Task objective: In the data below, find the line containing "Mg3BN3; P4/mmm; r2SCAN; -; 0.00", then set down that line and every later line up to and including the line containing "- Mg4La2PtCu (Amm2, no.", exactly.

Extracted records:
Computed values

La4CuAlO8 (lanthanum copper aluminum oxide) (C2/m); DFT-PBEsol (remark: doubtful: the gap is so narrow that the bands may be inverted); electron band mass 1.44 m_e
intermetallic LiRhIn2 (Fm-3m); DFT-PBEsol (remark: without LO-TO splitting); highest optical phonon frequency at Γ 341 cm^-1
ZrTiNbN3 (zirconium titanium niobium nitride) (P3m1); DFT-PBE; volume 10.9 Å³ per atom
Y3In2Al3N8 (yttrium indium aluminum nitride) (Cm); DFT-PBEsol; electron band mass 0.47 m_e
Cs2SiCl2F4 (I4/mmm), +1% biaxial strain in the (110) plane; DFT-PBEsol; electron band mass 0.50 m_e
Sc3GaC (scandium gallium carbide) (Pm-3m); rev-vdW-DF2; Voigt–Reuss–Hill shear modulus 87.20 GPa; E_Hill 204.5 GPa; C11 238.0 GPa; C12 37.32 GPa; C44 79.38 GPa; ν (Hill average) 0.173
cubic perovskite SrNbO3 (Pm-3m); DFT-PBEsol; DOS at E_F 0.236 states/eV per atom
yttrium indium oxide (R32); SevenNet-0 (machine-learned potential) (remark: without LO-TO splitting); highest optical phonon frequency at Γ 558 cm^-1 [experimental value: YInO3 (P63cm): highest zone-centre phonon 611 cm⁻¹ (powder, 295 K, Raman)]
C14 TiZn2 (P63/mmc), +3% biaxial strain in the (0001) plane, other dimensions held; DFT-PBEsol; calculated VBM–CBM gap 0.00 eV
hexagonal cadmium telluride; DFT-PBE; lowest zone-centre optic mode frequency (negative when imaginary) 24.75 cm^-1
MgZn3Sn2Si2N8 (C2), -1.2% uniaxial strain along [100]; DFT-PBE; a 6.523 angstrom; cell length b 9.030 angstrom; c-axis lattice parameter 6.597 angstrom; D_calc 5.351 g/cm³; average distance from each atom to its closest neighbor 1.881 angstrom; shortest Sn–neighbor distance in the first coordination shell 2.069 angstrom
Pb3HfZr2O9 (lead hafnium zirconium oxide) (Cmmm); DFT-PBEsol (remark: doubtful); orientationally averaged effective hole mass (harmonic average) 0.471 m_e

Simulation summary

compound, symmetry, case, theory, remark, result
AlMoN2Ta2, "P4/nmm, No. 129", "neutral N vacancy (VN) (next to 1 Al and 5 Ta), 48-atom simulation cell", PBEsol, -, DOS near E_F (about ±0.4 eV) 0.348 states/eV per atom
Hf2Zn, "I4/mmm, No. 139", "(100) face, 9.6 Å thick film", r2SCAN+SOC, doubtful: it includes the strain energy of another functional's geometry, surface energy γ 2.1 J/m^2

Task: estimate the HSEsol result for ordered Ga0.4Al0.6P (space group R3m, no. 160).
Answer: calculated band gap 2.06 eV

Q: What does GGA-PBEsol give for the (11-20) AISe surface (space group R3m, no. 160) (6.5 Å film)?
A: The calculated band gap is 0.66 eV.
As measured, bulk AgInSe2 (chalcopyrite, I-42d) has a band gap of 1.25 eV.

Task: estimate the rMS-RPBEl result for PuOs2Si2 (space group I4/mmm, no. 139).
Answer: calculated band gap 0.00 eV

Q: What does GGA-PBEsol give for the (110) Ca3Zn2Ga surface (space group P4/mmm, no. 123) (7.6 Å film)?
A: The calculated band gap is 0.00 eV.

---

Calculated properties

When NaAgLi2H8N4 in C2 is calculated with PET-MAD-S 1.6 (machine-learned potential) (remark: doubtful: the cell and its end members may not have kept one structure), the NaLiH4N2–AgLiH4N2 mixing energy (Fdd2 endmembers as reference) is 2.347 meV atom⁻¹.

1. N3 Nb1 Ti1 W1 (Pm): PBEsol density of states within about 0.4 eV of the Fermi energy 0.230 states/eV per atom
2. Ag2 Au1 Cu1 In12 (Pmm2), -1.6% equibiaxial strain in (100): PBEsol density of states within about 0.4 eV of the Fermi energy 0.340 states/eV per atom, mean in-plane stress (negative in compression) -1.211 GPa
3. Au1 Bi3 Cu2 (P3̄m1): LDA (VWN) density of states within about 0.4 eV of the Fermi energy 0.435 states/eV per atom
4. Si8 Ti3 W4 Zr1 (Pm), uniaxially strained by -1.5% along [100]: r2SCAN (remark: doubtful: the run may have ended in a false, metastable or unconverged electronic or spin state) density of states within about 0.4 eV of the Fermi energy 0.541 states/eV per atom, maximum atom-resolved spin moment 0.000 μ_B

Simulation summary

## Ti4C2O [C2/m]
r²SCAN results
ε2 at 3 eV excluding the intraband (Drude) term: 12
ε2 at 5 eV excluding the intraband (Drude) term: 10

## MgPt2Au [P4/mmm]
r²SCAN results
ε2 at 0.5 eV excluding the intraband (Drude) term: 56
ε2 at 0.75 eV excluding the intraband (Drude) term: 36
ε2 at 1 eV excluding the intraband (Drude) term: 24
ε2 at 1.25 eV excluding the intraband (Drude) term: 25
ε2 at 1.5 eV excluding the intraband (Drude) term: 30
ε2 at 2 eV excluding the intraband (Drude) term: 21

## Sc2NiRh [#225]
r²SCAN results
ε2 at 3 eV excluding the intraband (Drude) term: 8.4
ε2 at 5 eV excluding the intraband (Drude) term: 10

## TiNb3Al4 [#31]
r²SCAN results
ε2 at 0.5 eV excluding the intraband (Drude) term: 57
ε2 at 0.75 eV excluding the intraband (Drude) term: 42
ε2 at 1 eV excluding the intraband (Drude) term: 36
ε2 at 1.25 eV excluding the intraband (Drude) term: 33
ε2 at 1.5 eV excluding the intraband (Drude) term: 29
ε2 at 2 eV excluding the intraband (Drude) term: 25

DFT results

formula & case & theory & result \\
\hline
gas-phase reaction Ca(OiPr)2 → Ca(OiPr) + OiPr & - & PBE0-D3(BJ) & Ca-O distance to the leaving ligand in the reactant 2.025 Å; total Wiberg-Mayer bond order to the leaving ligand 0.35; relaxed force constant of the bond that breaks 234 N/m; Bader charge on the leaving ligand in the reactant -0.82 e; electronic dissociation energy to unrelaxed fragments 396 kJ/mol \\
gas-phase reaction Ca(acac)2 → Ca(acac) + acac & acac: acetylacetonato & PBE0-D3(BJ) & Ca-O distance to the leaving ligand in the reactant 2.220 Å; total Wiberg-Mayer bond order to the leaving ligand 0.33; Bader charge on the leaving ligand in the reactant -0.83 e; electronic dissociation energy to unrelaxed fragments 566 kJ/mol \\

...

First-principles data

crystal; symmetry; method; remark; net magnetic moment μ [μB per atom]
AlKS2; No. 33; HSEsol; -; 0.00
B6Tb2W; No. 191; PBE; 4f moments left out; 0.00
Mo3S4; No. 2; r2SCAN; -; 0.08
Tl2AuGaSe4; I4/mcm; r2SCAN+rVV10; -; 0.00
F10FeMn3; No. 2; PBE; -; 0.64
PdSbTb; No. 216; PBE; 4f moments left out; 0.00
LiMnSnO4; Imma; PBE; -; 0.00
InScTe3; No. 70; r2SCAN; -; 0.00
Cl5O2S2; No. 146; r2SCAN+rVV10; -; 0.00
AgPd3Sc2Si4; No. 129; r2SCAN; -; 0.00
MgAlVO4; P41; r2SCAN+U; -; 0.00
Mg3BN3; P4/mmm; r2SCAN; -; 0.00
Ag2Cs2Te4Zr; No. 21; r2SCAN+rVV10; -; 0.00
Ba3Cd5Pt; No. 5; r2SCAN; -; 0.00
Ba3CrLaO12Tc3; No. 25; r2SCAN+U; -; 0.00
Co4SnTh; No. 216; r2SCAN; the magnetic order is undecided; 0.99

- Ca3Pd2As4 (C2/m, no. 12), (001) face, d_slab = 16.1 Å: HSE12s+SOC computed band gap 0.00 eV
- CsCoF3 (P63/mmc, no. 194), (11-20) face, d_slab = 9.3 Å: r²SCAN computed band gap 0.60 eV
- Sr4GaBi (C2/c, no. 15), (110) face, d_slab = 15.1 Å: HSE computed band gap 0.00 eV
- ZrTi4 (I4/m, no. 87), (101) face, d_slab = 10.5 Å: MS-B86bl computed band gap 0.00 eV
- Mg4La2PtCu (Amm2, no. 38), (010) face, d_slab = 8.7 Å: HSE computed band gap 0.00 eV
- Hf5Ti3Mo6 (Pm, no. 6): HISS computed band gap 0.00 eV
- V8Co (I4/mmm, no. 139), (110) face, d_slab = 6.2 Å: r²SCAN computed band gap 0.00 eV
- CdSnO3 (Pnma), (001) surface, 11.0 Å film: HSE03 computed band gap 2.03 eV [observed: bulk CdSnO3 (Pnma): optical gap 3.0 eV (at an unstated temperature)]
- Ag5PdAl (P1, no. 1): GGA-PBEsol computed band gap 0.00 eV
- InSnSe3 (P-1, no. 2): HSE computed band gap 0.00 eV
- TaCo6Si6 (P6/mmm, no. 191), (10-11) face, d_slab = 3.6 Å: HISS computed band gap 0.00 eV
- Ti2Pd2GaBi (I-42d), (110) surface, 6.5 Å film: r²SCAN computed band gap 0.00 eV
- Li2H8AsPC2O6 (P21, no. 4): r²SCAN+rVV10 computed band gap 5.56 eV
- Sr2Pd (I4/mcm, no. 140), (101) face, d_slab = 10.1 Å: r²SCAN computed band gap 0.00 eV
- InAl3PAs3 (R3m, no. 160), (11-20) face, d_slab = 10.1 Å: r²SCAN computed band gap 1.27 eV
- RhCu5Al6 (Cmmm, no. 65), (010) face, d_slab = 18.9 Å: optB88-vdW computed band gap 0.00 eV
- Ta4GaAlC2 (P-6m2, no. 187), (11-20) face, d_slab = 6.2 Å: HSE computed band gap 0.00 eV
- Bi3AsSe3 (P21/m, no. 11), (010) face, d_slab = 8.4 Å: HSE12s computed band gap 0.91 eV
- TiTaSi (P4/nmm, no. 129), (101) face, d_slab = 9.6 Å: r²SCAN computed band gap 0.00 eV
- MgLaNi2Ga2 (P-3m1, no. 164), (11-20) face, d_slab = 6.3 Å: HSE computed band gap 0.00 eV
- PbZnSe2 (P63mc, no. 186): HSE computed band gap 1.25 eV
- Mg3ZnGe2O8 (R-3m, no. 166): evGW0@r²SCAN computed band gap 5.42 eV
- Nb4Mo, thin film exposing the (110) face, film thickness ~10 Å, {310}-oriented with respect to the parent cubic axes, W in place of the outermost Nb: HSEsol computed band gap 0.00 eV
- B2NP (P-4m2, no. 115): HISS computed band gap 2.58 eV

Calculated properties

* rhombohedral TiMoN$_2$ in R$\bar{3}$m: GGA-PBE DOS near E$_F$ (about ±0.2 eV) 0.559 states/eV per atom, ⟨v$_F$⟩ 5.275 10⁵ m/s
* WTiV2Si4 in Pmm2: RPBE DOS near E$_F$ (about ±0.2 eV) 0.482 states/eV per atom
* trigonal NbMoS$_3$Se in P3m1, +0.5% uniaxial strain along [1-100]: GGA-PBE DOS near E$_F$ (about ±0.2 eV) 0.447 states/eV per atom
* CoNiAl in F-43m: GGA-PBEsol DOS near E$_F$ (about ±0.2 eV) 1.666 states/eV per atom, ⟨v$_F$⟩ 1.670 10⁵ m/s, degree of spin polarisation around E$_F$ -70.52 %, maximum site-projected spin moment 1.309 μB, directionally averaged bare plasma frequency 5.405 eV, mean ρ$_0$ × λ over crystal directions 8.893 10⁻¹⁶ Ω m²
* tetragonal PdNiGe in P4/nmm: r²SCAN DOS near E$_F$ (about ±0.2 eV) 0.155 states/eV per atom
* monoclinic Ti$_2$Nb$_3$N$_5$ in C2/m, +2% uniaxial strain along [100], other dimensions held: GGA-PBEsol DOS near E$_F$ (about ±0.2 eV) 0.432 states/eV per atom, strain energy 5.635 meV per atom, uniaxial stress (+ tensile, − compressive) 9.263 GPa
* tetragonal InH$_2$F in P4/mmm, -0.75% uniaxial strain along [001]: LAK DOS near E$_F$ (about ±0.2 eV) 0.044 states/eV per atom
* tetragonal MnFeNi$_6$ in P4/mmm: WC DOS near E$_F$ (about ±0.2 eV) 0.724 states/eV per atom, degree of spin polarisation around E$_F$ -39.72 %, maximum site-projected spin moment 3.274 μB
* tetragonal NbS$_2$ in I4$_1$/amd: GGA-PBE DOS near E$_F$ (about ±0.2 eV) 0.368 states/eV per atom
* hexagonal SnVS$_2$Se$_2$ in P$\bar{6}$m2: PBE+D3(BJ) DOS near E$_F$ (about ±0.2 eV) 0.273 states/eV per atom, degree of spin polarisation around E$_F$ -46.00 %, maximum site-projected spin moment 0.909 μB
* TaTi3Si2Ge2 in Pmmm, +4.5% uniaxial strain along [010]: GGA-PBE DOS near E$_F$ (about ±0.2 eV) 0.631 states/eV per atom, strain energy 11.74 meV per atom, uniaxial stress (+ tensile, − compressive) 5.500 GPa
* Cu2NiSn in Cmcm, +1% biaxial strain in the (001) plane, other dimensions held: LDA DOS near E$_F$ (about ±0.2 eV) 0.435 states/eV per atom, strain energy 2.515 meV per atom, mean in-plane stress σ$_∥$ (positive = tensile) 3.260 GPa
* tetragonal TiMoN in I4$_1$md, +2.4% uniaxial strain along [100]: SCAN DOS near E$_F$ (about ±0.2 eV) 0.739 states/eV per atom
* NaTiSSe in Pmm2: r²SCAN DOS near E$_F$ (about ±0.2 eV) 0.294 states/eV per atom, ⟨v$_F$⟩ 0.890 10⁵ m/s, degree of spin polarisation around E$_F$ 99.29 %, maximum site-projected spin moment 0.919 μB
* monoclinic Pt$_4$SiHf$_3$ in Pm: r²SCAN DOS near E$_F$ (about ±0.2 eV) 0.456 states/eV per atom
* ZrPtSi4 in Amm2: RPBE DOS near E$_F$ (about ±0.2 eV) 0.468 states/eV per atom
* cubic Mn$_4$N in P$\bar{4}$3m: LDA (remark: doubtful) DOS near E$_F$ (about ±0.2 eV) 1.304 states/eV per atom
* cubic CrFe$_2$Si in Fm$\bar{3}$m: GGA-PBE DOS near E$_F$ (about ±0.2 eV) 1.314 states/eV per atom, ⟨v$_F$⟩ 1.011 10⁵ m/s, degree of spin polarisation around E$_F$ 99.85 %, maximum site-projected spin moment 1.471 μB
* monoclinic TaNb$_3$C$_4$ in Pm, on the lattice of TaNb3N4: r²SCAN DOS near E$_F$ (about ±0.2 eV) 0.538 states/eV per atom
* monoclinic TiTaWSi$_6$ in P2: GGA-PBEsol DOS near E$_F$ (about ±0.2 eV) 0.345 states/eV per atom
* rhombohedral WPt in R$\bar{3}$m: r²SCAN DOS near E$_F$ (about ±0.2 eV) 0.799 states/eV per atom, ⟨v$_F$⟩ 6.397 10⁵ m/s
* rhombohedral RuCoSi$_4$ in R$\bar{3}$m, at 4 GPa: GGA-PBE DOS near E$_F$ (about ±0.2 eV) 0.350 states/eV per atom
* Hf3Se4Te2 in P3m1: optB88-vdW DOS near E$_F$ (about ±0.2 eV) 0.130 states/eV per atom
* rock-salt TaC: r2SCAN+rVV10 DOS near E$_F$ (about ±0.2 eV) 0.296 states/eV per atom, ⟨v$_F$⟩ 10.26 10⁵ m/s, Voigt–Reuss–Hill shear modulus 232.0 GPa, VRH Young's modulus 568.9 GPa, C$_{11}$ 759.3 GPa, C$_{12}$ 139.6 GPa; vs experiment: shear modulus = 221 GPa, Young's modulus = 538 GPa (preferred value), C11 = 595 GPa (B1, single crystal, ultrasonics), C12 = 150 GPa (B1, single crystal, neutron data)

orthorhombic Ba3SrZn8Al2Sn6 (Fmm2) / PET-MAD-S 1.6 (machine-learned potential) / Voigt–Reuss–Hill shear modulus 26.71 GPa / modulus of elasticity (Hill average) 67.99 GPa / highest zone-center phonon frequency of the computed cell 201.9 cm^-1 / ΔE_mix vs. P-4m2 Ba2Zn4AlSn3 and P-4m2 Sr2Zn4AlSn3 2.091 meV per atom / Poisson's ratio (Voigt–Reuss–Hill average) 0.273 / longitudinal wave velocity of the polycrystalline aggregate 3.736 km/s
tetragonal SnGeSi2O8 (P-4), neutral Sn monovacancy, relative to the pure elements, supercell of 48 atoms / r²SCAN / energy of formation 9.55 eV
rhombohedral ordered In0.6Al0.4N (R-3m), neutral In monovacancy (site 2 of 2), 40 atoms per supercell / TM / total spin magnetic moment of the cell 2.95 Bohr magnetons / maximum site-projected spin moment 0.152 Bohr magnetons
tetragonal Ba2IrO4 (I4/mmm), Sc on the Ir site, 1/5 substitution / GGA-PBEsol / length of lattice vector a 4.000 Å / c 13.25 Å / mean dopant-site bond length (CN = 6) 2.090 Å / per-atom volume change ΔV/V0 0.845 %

Answer section:
Mg3BN3; P4/mmm; r2SCAN; -; 0.00
Ag2Cs2Te4Zr; No. 21; r2SCAN+rVV10; -; 0.00
Ba3Cd5Pt; No. 5; r2SCAN; -; 0.00
Ba3CrLaO12Tc3; No. 25; r2SCAN+U; -; 0.00
Co4SnTh; No. 216; r2SCAN; the magnetic order is undecided; 0.99

- Ca3Pd2As4 (C2/m, no. 12), (001) face, d_slab = 16.1 Å: HSE12s+SOC computed band gap 0.00 eV
- CsCoF3 (P63/mmc, no. 194), (11-20) face, d_slab = 9.3 Å: r²SCAN computed band gap 0.60 eV
- Sr4GaBi (C2/c, no. 15), (110) face, d_slab = 15.1 Å: HSE computed band gap 0.00 eV
- ZrTi4 (I4/m, no. 87), (101) face, d_slab = 10.5 Å: MS-B86bl computed band gap 0.00 eV
- Mg4La2PtCu (Amm2, no. 38), (010) face, d_slab = 8.7 Å: HSE computed band gap 0.00 eV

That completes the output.